Ministers also voted overwhelmingly to adopt the principles of a devastating report, which detailed government complicity in the creation of at least 105 supposedly "unauthorised" outposts. Eventually, Mr Gissin said, all of them would go.

The study, by Talia Sasson, a former senior prosecutor, highlighted the so-called "nod-and-wink" policy of governments which condemned the outposts, but surreptitiously funded their construction to the tune of millions of shekels and supplied them with caravans, roads, electricity and water.
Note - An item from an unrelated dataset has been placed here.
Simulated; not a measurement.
{"formula": "AgFeF4", "space_group": "Cmcm", "property": "electric field gradients and quadrupole couplings", "method": {"name": "r²SCAN+U (U = 2.5 eV on Fe)", "program": "dft", "known_error": "In our tests on 74 crystals, none a known magnet or with a U, 83 quadrupole couplings lay typically 10% from the measured ones, but small ones can be far off, and in four salts with nearly degenerate d orbitals Fe's Mössbauer splittings were mostly 1.6 to 3 times too large."}, "notes": ["The gradients are for atoms at rest. Vzz is the tensor's principal value of largest size. A site's number counts its element's sites in the structure's order.", "The gradients are those of the magnetic state, whose order, uneven filling of the orbitals or slight distortion can give a site a gradient or an asymmetry that the structure's symmetry forbids. Where it makes a site's atoms differ, the largest is given.", "The remaining notes are on the crystal's structure and ground state.", "In our tests on five chlorides and bromides, the gap in r²SCAN with a U was up to 1.5 eV too narrow. We have tested no fluoride, whose gap may be several eV too narrow.", "r²SCAN+U can choose the wrong magnetic order, or give one to a crystal that really has none."], "structure": {"cell": {"a": 3.886, "b": 11.3, "c": 7.513}, "sites": [["Ag", "4c", 0, 0.2771, 0.25], ["Fe", "4a", 0, 0, 0], ["F", "4b", 0, 0.5, 0], ["F", "4c", 0, 0.0492, 0.25], ["F", "8f", 0, 0.1624, 0.5636]], "relaxed_in": "r²SCAN+U (U = 2.5 eV on Fe)", "starting_structure": "a calculated one, made by putting other elements into a structure from the Materials Project or the Crystallography Open Database and relaxing it with the learned potential PET-OMat"}, "values": {"sites": {"Ag": {"Vzz_1e21_V_per_m2": 5.24, "asymmetry": 0.01, "Vzz_axis": "along b (towards a neighbouring F)"}, "Fe": {"Vzz_1e21_V_per_m2": -5.87, "asymmetry": 0.15}, "F1": {"Vzz_1e21_V_per_m2": 11.7, "asymmetry": 0.11}, "F2": {"Vzz_1e21_V_per_m2": 9.52, "asymmetry": 0.4}, "F3": {"Vzz_1e21_V_per_m2": 5.27, "asymmetry": 0.17}}}, "ground_state": {"method": "r²SCAN+U", "program": "dft", "energy_above_hull_meV_per_atom": 11, "magnetic_order": "antiferromagnetic"}, "notes_on_the_results": {"notes": ["By Löwdin's projections, Ag's d orbitals hold 9.97 electrons, and dxy + dx²−y² − (dxz + dyz)/2 − dz² is 0.00, with z along the axis of Vzz. These counts move charge from anions to cations, so they compare only between sites with like neighbours, and to about 0.03 electron. A positive imbalance makes Vzz more positive, but uneven p orbitals, which aren't counted, often outweigh it."]}, "run_times": {"this_property": ["r²SCAN+U single point with electric field gradients (24 atoms, 120 k-points, spin-polarised): 33 s on 16 vCPUs (AMD EPYC).", "r²SCAN+U single point (24 atoms, 120 k-points, spin-polarised): 34 s on 16 vCPUs (AMD EPYC).", "Together these used 18 vCPU-minutes."]}}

The cabinet appointed a committee to recommend how to supervise budgets, planning and construction of settlements. "For the first time," Mr Gissin said, "a government has taken on itself to deal with violations of law practised for over 30 years. Everything that is illegal will be corrected."

The committee is chaired by Tzipi Livni, the Justice Minister, a Likud supporter of the disengagement plan. "We want to prevent a situation in which the government wakes up and finds a mobile home on a hilltop, which it may have funded," she said. Shaul Mofaz, the Defence Minister, decided on Friday to reduce the period of the Gaza pullout from 12 weeks to four to minimise the risk of violence. A further 3,000 troops have been added to the 5,000 soldiers and policemen already being trained for the evacuation.

Kofi Annan, the United Nations secretary general, arrived in Jerusalem last night and went straight into talks with Mr Sharon. He is expected to press Mr Sharon and the Palestinian President, Mahmoud Abbas, to fulfill their commitments under the road map for peace. He will be among more than 30 international leaders at the opening of a £30m Holocaust museum.

Ephraim Sneh, a former minister and retired general, asked about a Sunday Times report that Israel was planning to destroy Iran's nuclear reactor, said such action would be a "last resort".